After four months of hard graft in the bleak enormity of Garden Village (earlier) this week I was transferred back to Whiteladies, the grubby gnomeville where I live and were my adventures in the postman trade began (earlier). Every postal worker is a cartographer too (earlier) and what I mean by that is that postal work makes geography explicit by walking into all streets and all its front doors. The job unpacks streets and neighbourhoods and as exposure lasts its geography becomes internalized. And you want the geography to be internalized because only once it is in your head you can start planning short cuts and optimal routes. You don't want this mental map perfected to save time, though that is one aspect of it, but because it creates flow.

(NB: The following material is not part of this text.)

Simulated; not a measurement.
{"fragment": "MoCl5", "formula": "MoCl5", "covered_by": "Zn*, 16 in the cell, or 14.3 a nm²", "face": "Mo(110)", "about": "Part of a network of reactions for the thermal atomic layer deposition of Mo on itself. The slab was cut from the crystal at rev-vdW-DF2's lattice (a = 3.149 Å), and is 6.7 Å thick, with its lowest 50% of atoms held. In rev-vdW-DF2's tests of this slab with Cl, CO and an adatom, a finer k-mesh than the energies' moved an energy of adsorption by up to 0.03 eV (1.5%), a wider cell (where the site was the same) by 0.02 eV (0.8%), and more held layers by 0.02 eV (0.9%), where the percentages are of those energies' mean size. ", "method": "Plane-wave PAW DFT in our DFT code. rev-vdW-DF2 made the structures and vibrations, from starts that learned potentials proposed, and r²SCAN+rVV10, optB88-vdW and RPBE are single points on those structures. optB88-vdW is close kin to rev-vdW-DF2, so their agreement shows little. RPBE has no dispersion, so it binds large fragments too weakly, to the slab and to each other. A star marks what is adsorbed. Energies are electronic, with no zero-point energy unless they say so. PET-MAD ran with D3 dispersion. The slab is Mo64, with its lowest 32 atoms held, in a cell of 1.12 nm² by 27.5 Å, with a dipole correction. Its k-mesh is 2×2 shifted for structures and 3×3 for energies, which are extrapolated from a Gaussian smearing of 0.2 eV. Each energy had a search for lower electronic states. rev-vdW-DF2's also tested for a magnet, and the other methods have spin only where it found one. In a bond or a structure the slab's atoms are marked (s) and the layer's (l), and z is from the slab's highest atom under the layer alone. Atoms count as bonded within 1.22 times the sum of their covalent radii plus 0.1 Å, and hollows of different stacking aren't told apart. The layer serves as the surface. Its atoms stay near their places in the lowest arrangement found in which all touch the slab, and none of the slab's moves by over about 1.8 Å. Each energy is taken against that layer alone. Whatever the equation names is added to the whole layer. Whether such a layer would form, or last at a process's temperature, isn't tested here.", "the_layer_alone_in_rev-vdW-DF2": {"copies_by_their_bonds": {"Zn to 4 Mo": 16}, "contacts_of_bonding_length_between_copies": {"Zn–Zn": 32}}, "known_errors": ["Against 9 binding energies of H, O and small molecules on Ru, Rh and Ir, derived from measurements, the mean absolute error was 0.33 eV (29% of the mean size) in rev-vdW-DF2, 0.49 (43%) in r²SCAN+rVV10, 0.33 (29%) in optB88-vdW and 0.29 (25%) in RPBE. In rev-vdW-DF2, all of them were too strong. RPBE's error is mostly that of NH₃ and two alkanes, which it binds too weakly or not at all. In rev-vdW-DF2, 7 differences between them of over 0.2 eV (0.61 on average) were 25% off, and 100% had the right sign. So rev-vdW-DF2 missed our pass mark (0.2 eV and 25%, with differences under 50% off and 85% right in sign). Trends between faces are barely tested. No measured case had a halogen, a precursor or a large ligand, or was on Mo or a compound.", "In all 26 whole reactions that were checked against tabulated enthalpies (of metal halides, carbonyls and RuO₄), all four methods put the way from the gaseous precursor to the film too far uphill, by a mean 1.6 to 1.9 eV a molecule (47% to 57% of the mean size). Their spread doesn't show this error, and how it's shared among the steps is unknown.", "That check is of clean faces. Among spectators only two values were checked, water's binding among O on Ru and CO's barrier to burning among O on Rh (with 0.44 of a layer, against the measured 0.5), and the mean absolute error was 0.18 eV (20% of the mean size) in rev-vdW-DF2, 0.33 (37%) in r²SCAN+rVV10, 0.18 (21%) in optB88-vdW and 0.27 (30%) in RPBE. These are too few for a pass.", "A lower arrangement may exist. For 28 of 280 early fragments on covered faces, a saddle's descent lay over 0.07 eV below the search's state: for two large precursors by about 1 eV, or a third of their binding, and otherwise by up to 0.4 eV.", "Of 161 random states and tops on covered faces, a search twice as long from another seed found one lower by over 0.1 eV for 29 (18%), by 1.12 eV at most, and only a higher one for 25. It found one for 1 of the 2 that had none.", "In 14 random cases with no spin in the narrower cells, VASP's r²SCAN+rVV10 gave the saddles' heights over their two ends within 0.008 eV of this program's on average (1.0% of their mean size), and 0.04 eV at worst."], "search": "The learned potential PET-MAD relaxed 112 starts, and then 96 changes to the lowest. The starts brought the free molecule down onto the layer, and as that could bond its centre to the surface, 72 more were docked. Another learned potential relaxed the lowest again, with more starts. DFT relaxed 5 of the proposed structures.", "reaction": "MoCl5(g) → MoCl5*", "its_energy_eV": {"covered": {"rev-vdW-DF2": -2.75, "r²SCAN+rVV10": -3.85, "optB88-vdW": -2.88, "RPBE": -1.27, "range": "2.58 eV, 96% of their mean size (1.10 eV without RPBE)", "signs": "agree"}, "clean": {"rev-vdW-DF2": -6.33, "r²SCAN+rVV10": -6.95, "optB88-vdW": -6.17, "RPBE": -4.09}}, "rise_from_the_clean_face_eV": {"rev-vdW-DF2": 3.58, "r²SCAN+rVV10": 3.1, "optB88-vdW": 3.3, "RPBE": 2.82, "range": "0.76 eV, 24% of their mean size (0.48 eV without RPBE)", "signs": "agree"}, "in_rev-vdW-DF2": {"bonded": "Mo to 2 Zn; Cl to 1 Zn (×4)", "bonded_on_the_clean_face": "Mo to 4 Mo; Cl to 3 Mo (×4)", "bonds_to_the_slab_Å": {"Mo1–Zn(l)": [2.93, 2.93], "Cl3–Zn(l)": [2.36], "Cl4–Zn(l)": [2.44], "Cl5–Zn(l)": [2.44], "Cl6–Zn(l)": [2.36]}, "own_bonds_Å": {"Mo1–Cl2": 2.3, "Mo1–Cl3": 2.46, "Mo1–Cl4": 2.45, "Mo1–Cl5": 2.45, "Mo1–Cl6": 2.46}, "bader_charge_e": -1.3, "bader_charges_e": {"Mo1": 1.39, "Cl2": -0.46, "Cl3": -0.56, "Cl4": -0.56, "Cl5": -0.56, "Cl6": -0.56}, "work_function_eV": {"the_layer_alone": 4.59, "with_it": 5.66}, "moment_of_the_cell_μB": 2.87, "wavenumbers_cm-1": "21 31 32 76 83 84 113 114 122 164 172 196 208 239 253 266 274 360", "structure_Å": "Mo1 0.00 0.00 4.63; Cl2 0.00 0.00 6.93; Cl3 2.01 -1.42 4.58; Cl4 1.41 2.00 4.51; Cl5 -1.41 -2.00 4.51; Cl6 -2.01 1.42 4.58; Zn(l) 0.95 1.35 2.20; Zn(l) -0.96 -1.35 2.20; Zn(l) 1.83 -1.29 2.23; Zn(l) -1.83 1.30 2.23"}, "doubts": ["Some of these results are doubtful; see the notes after them."], "notes_on_the_results": {"doubts": ["In rev-vdW-DF2 2 of 4 starts of MoCl5* on the clean face didn't stay as they were. The lowest of those became MoCl* + 4 Cl*, 1.61 eV below the given state, which may be short-lived.", "On PET-MAD 62 of 64 starts of MoCl5* on the clean face broke up, so it may split as it lands. Its state is only the lowest that stayed whole."]}, "run_times": ["a search for a fragment's layers with the learned potential PET-MAD (89 atoms): 1,170 s on 16 vCPUs (AMD EPYC).", "anneals by molecular dynamics, and relaxations with a learned potential, and not DFT (80 atoms): 114 s on one shared H100.", "relaxations with a learned potential, and not DFT, 2 runs (80 to 86 atoms): 1 to 29 s each on one shared H100.", "rev-vdW-DF2 relaxation of a slab in our DFT code, 6 runs (80 to 86 atoms): 41 to 604 s each on 16 vCPUs (AMD EPYC, Intel Xeon).", "rev-vdW-DF2 single point on a slab in our DFT code, with a search for lower electronic states, 5 runs (80 to 86 atoms): 30 to 1,862 s each on 16 vCPUs (AMD EPYC, Intel Xeon).", "a search for a fragment's poses with the learned potential PET-MAD (86 atoms): 850 s on 16 vCPUs (AMD EPYC).", "r²SCAN+rVV10 single point on a slab in our DFT code, with a search for lower electronic states, 2 runs (80 to 86 atoms): 274 to 642 s each on 16 vCPUs (AMD EPYC, Intel Xeon).", "optB88-vdW single point on a slab in our DFT code, with a search for lower electronic states, 2 runs (80 to 86 atoms): 66 to 797 s each on 16 vCPUs (AMD EPYC, Intel Xeon).", "RPBE single point on a slab in our DFT code, with a search for lower electronic states, 2 runs (80 to 86 atoms): 69 to 527 s each on 16 vCPUs (AMD EPYC, Intel Xeon).", "rev-vdW-DF2 force constants of an adsorbate by finite differences in our DFT code (86 atoms): 3,221 s on 16 vCPUs (Intel Xeon)."]}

This week I worked four different rounds, two I did twice, two I did once and I had the pleasure of delivering to my own house. One half of the terrain was deeply familiar, the other half offered a few surprises, I discovered four streets I never knew existed, I observed grubbier houses, architectural diversity and I learned a little about connections between areas I didn't know existed. A mental map has the tendency to make crooked streets straight and to ignore all slight curves and bends. But a few tiny bends can add up to a 90 degree turn, with all sorts of effects on daily navigation as you find things in the streets that you expect somewhere else. A postal route cuts through that, they are a fascinating combination of randomness and rationality. They are drawn up to start and end as near to the depot as possible and they all need to take the same time to complete. The end result is a collection of walks following a counter-intuitive set of streets that have no ulterior point to make: they go from A to B without reaching a conclusion.
The map above shows the rounds in different colours, other streets are in grey. The green route has two parts. What is funny is that the round on the top comes across as a uneven bundle of small remaindering streets, a mongrel walk connecting streets that somehow would have unbalanced any other of the walks.